The issue raised in [2] was that the API proposed is not suitable for
buffered atomic writes. Specifically, since the API permits a range of
sizes of atomic writes, it is too difficult to track in the pagecache the
geometry of atomic writes which overlap with other atomic writes of
differing sizes and alignment. In addition, tracking and handling
overlapping atomic and non-atomic writes is difficult also.
In this series, buffered atomic writes are supported based upon the
following principles:
- A buffered atomic write requires RWF_ATOMIC flag be set, same as
direct IO. The same other atomic writes rules apply, like power-of-2
size and naturally aligned.
- For an inode, only a single size of buffered write is allowed. So for
statx, atomic_write_unit_min = atomic_write_unit_max always for
buffered atomic writes.
- A single folio maps to an atomic write in the pagecache. Folios match
atomic writes well, as an atomic write must be a power-of-2 in size and
naturally aligned.
- A folio is tagged as "atomic" when atomically written. If any part of an
"atomic" folio is fully or partially overwritten with a non-atomic
write, the folio loses it atomicity. Indeed, issuing a non-atomic write
over an atomic write would typically be seen as a userspace bug.
- If userspace wants to guarantee a buffered atomic write is written to
media atomically after the write syscall returns, it must use RWF_SYNC
or similar (along with RWF_ATOMIC).
This series just supports buffered atomic writes for XFS. I do have some
patches for bdev file operations buffered atomic writes. I did not include
them, as:
a. I don't know of any requirement for this support
b. atomic_write_unit_min and atomic_write_unit_max would be fixed at
PAGE_SIZE there. This is very limiting. However an API like BLKBSZSET
could be added to allow userspace to program the values for
atomic_write_unit_{min, max}.
c. We may want to support atomic_write_unit_{min, max} < PAGE_SIZE, and
this becomes more complicated to support.
d. I would like to see what happens with bs > ps work there.
This series is just an early proof-of-concept, to prove that the API
proposed for block atomic writes can work for buffered IO. I would like to
unblock that direct IO series and have it merged.
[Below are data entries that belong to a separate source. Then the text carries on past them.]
orthorhombic BaMg5Ga2(100) slab (space group Immm, No. 71), 11.2 Å film by HSE12 -> calculated band-gap energy 0.0 eV
hexagonal NbS2 (space group P-6m2, No. 187) by vdW-DF-C09 -> calculated band-gap energy 0.0 eV [expt.: NbS2 (phase not stated): band gap 0 eV (a metal, no gap)]
cubic Ti3Se (space group Pm-3n, No. 223) by DFT-LDA -> calculated band-gap energy 0.0 eV
CoPd2NiGe8 (space group C2) by DFT (PBEsol) -> calculated band-gap energy 0.0 eV
Ca2Ag, (10-10) film, about 7 Å thick, with Mg for the outermost Ca by HSE06 hybrid DFT -> calculated band-gap energy 0.0 eV
trirutile-type Li2GeF6(101) slab, 8.1 Å film by HSE06 hybrid DFT -> calculated band-gap energy 8.9 eV
cubic LiNbRhIn (space group F-43m, No. 216) by DFT-LDA -> calculated band-gap energy 0.5 eV
tetragonal Al2SiTe(110) slab (space group I-42d, No. 122), 6.3 Å film by DFT-LDA -> calculated band-gap energy 0.0 eV
trigonal TaWMo2C4(11-20) slab (space group P3m1, No. 156), 4.4 Å film by HSE06 hybrid DFT -> calculated band-gap energy 0.0 eV
BaMgO2 (space group P4/nmm), (100) surface, 5.9 Å film by HSE06 hybrid DFT -> calculated band-gap energy 3.5 eV
tetragonal Sc5AuAl4(110) slab (space group P4/mmm, No. 123), 4.8 Å film by HSEsol -> calculated band-gap energy 0.0 eV
Nb11Mo (space group Cmmm), (010) surface, 13.8 Å film by HSE06 hybrid DFT -> calculated band-gap energy 0.0 eV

Simulation summary

r2SCAN+rVV10 gives Sn₃SrTe₄ [No. 166] a shear modulus of 28 GPa and a Young's modulus of 68 GPa.

r2SCAN meta-GGA predicts that TmCuW2O8 [P2/c] has a shear modulus of 43 GPa and a Young's modulus of 114 GPa.

r2SCAN+rVV10 gives Cr₂O₈Pt [No. 12] a shear modulus of 25 GPa and a Young's modulus of 61 GPa.

r2SCAN meta-GGA gives Y4TeS2 [R-3m] a shear modulus of 40 GPa and a Young's modulus of 102 GPa.

r2SCAN meta-GGA gives Ca₃MoO₆ [No. 14] a shear modulus of 67 GPa and a Young's modulus of 172 GPa.

r2SCAN meta-GGA predicts that Mn2Ag3 [P4/m] has a shear modulus of 34 GPa and a Young's modulus of 91 GPa.

r2SCAN meta-GGA predicts that Fe48ZnSn15 [Fmm2] has a shear modulus of 52 GPa and a Young's modulus of 138 GPa.

r2SCAN+rVV10 predicts that MoAs2Te2O10 [C2/c] has a shear modulus of 16 GPa and a Young's modulus of 39 GPa.

r2SCAN meta-GGA predicts that Ba₂GaZn [No. 11] has a shear modulus of 13 GPa and a Young's modulus of 33 GPa.

r2SCAN+rVV10 predicts that O₅Sc₂Ti [No. 36] has a shear modulus of 71 GPa and a Young's modulus of 187 GPa.

r2SCAN+rVV10 gives GaLaSe₂ [No. 166] a shear modulus of 21 GPa and a Young's modulus of 54 GPa.

GGA-PBEsol predicts that AlB2-type B₂Ti [No. 191] has a shear modulus of 269 GPa and a Young's modulus of 604 GPa. Experimentally, it has a shear modulus of 259 GPa (hexagonal, average shear modulus) and a Young's modulus of 550 GPa (C32).

r2SCAN+rVV10 predicts that Ga₂MgN₄Si [No. 121] has a shear modulus of 111 GPa and a Young's modulus of 279 GPa.

r2SCAN meta-GGA predicts that CdCu₂SnTe₄ [No. 82] has a shear modulus of 21 GPa and a Young's modulus of 54 GPa.

r2SCAN meta-GGA predicts that Mn7GaN2 [P4/mmm] has a shear modulus of 79 GPa and a Young's modulus of 194 GPa.

r2SCAN+rVV10 gives AuIn17Se27 [P1] a shear modulus of 14 GPa and a Young's modulus of 36 GPa.

r2SCAN meta-GGA gives Fe₃Ge₂ [No. 166] a shear modulus of 66 GPa and a Young's modulus of 169 GPa.

r2SCAN meta-GGA predicts that BaIn₂ [No. 74] has a shear modulus of 25 GPa and a Young's modulus of 60 GPa.

r2SCAN meta-GGA predicts that X2-O₅Sc₂Si has a shear modulus of 70 GPa and a Young's modulus of 178 GPa.

r2SCAN meta-GGA gives Cr₃SiTi₂ [No. 194] a shear modulus of 74 GPa and a Young's modulus of 197 GPa.

GGA-PBEsol gives GeSi₃Ti₂ [No. 20] a shear modulus of 113 GPa and a Young's modulus of 269 GPa.

r2SCAN meta-GGA gives La3InTe6 [Pnnm] a shear modulus of 23 GPa and a Young's modulus of 60 GPa.

r2SCAN meta-GGA gives Ho3Cu7Si4 [C2/m] a shear modulus of 70 GPa and a Young's modulus of 176 GPa.

r2SCAN meta-GGA gives Be₂MnPt [No. 225] a shear modulus of 66 GPa and a Young's modulus of 174 GPa.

DFT results

Within HSE06@PBE, monoclinic HZO (HfZrO4) (Pc, #7) (uniaxially strained by +2.25% along [001]) is found to have a calculated bandgap of 5.77 eV.
Within PBE0@PBE, a two-dimensional crystal of lead iodide (PbI2) (both in-plane lattice constants changed by +2%) is found to have a calculated bandgap of 3.87 eV.
orthorhombic AlGaPAs (Pmc2_1, #26) was studied in HSE06@PBE, where its calculated bandgap equals 1.80 eV.
Measurements on BaZrO3 (Pm-3m) find a band gap of 4.97 eV (powder, 295 K, diffuse reflectance). Within mBJ, cubic perovskite barium zirconate is found to have a calculated bandgap of 4.13 eV.
Measurements on Al0.5Ga1.5O3 (alloy, monoclinic beta, C2/m) find a band gap of 5.15 eV (film, XPS energy loss onset). Ga3AlO6 (Cm) was studied in GLLB-SC, where its calculated bandgap equals 4.85 eV.
Experimentally, unstrained Sb2S3 (orthorhombic stibnite, Pnma) has a band gap of 1.7 eV (single crystal, optical absorption). Within PBEsol+D3(BJ), monoclinic antimony trisulfide (Sb2S3) (C2/m, #12) ([100] axis strained by -4.5%, remaining dimensions unchanged) is found to have a calculated bandgap of 0.63 eV.
Within DFT-PBE, rhombohedral ZrMoN2 (R-3m, #166) (with the lattice vectors of TiMoN2) is found to have a calculated bandgap of 0.00 eV.
Experiment gives In2O3 (Ia-3) a band gap of 2.62 eV (single crystal, indirect forbidden transition, optical absorption). Within HSE06@PBE, monoclinic indium oxide (In2O3) (C2/m, #12) is found to have a calculated bandgap of 2.44 eV.
rhombohedral Li2SbNbO6 (R3, #146) was studied in DFT (LDA), where its calculated bandgap equals 2.80 eV.
Within DFT (LDA), hexagonal Mg2SbSe2 (P6_3/mmc, #194) is found to have a calculated bandgap of 0.00 eV.
Within PBE0, tetragonal Cs2PbSnBr6 (P4/mmm, #123) ((110) plane strained biaxially by +2.4%) is found to have a calculated bandgap of 2.50 eV.
rhombohedral ScTiC2 (R-3m, #166) ([0001] axis strained by +2%, remaining dimensions unchanged) was studied in DFT-PBE, where its calculated bandgap equals 0.00 eV.
YScAlN3 (C2/m) was studied in DFT-PBEsol, where its calculated bandgap equals 0.24 eV.
Within hybrid DFT (HSE06), monoclinic SnCu3O4 (P2/m, #10) (under an applied pressure of 1.5 GPa) is found to have a calculated bandgap of 2.04 eV.
Within HSE06@PBE, LiH (Fm-3m) (+2% uniaxial strain along [111]) is found to have a calculated bandgap of 3.99 eV.
Experiment gives GeO2 (P42/mnm) a band gap of 4.6 eV (rutile, single crystal, spectroscopic ellipsometry). argutite (germanium dioxide) was studied in DFT-PBE, where its calculated bandgap equals 0.92 eV.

Patches are based on [0], [1], and [3] (the bs > ps series). For the bs >
ps series, I had to borrow an earlier filemap change which allows the
folio min and max order be selected.
All patches can be found at:
https://github.com/johnpgarry/linux/tree/atomic-writes-v6.9-v6-fs-v2-buffered
[0] https://lore.kernel.org/linux-block/20240326133813.3224593-1-john.g.garry@xxxxxxxxxx/
[1] https://lore.kernel.org/linux-block/20240304130428.13026-1-john.g.garry@xxxxxxxxxx/
[2] https://lore.kernel.org/linux-fsdevel/20240228061257.GA106651@xxxxxxx/
[3] https://lore.kernel.org/linux-xfs/20240313170253.2324812-1-kernel@xxxxxxxxxxxxxxxx/
John Garry (7):
fs: Rename STATX{_ATTR}_WRITE_ATOMIC -> STATX{_ATTR}_WRITE_ATOMIC_DIO
filemap: Change mapping_set_folio_min_order() ->
mapping_set_folio_orders()
mm: Add PG_atomic
fs: Add initial buffered atomic write support info to statx
fs: iomap: buffered atomic write support
fs: xfs: buffered atomic writes statx support
fs: xfs: Enable buffered atomic writes
block/bdev.c | 9 +++---
fs/iomap/buffered-io.c | 53 +++++++++++++++++++++++++++++-----
fs/iomap/trace.h | 3 +-
fs/stat.c | 26 ++++++++++++-----
fs/xfs/libxfs/xfs_inode_buf.c | 8 +++++
fs/xfs/xfs_file.c | 12 ++++++--
fs/xfs/xfs_icache.c | 10 ++++---
fs/xfs/xfs_ioctl.c | 3 ++
fs/xfs/xfs_iops.c | 11 +++++--
include/linux/fs.h | 3 +-
include/linux/iomap.h | 1 +
include/linux/page-flags.h | 5 ++++
include/linux/pagemap.h | 20 ++++++++-----
include/trace/events/mmflags.h | 3 +-
include/uapi/linux/stat.h | 6 ++--
mm/filemap.c | 8 ++++-
16 files changed, 141 insertions(+), 40 deletions(-)
--
2.31.1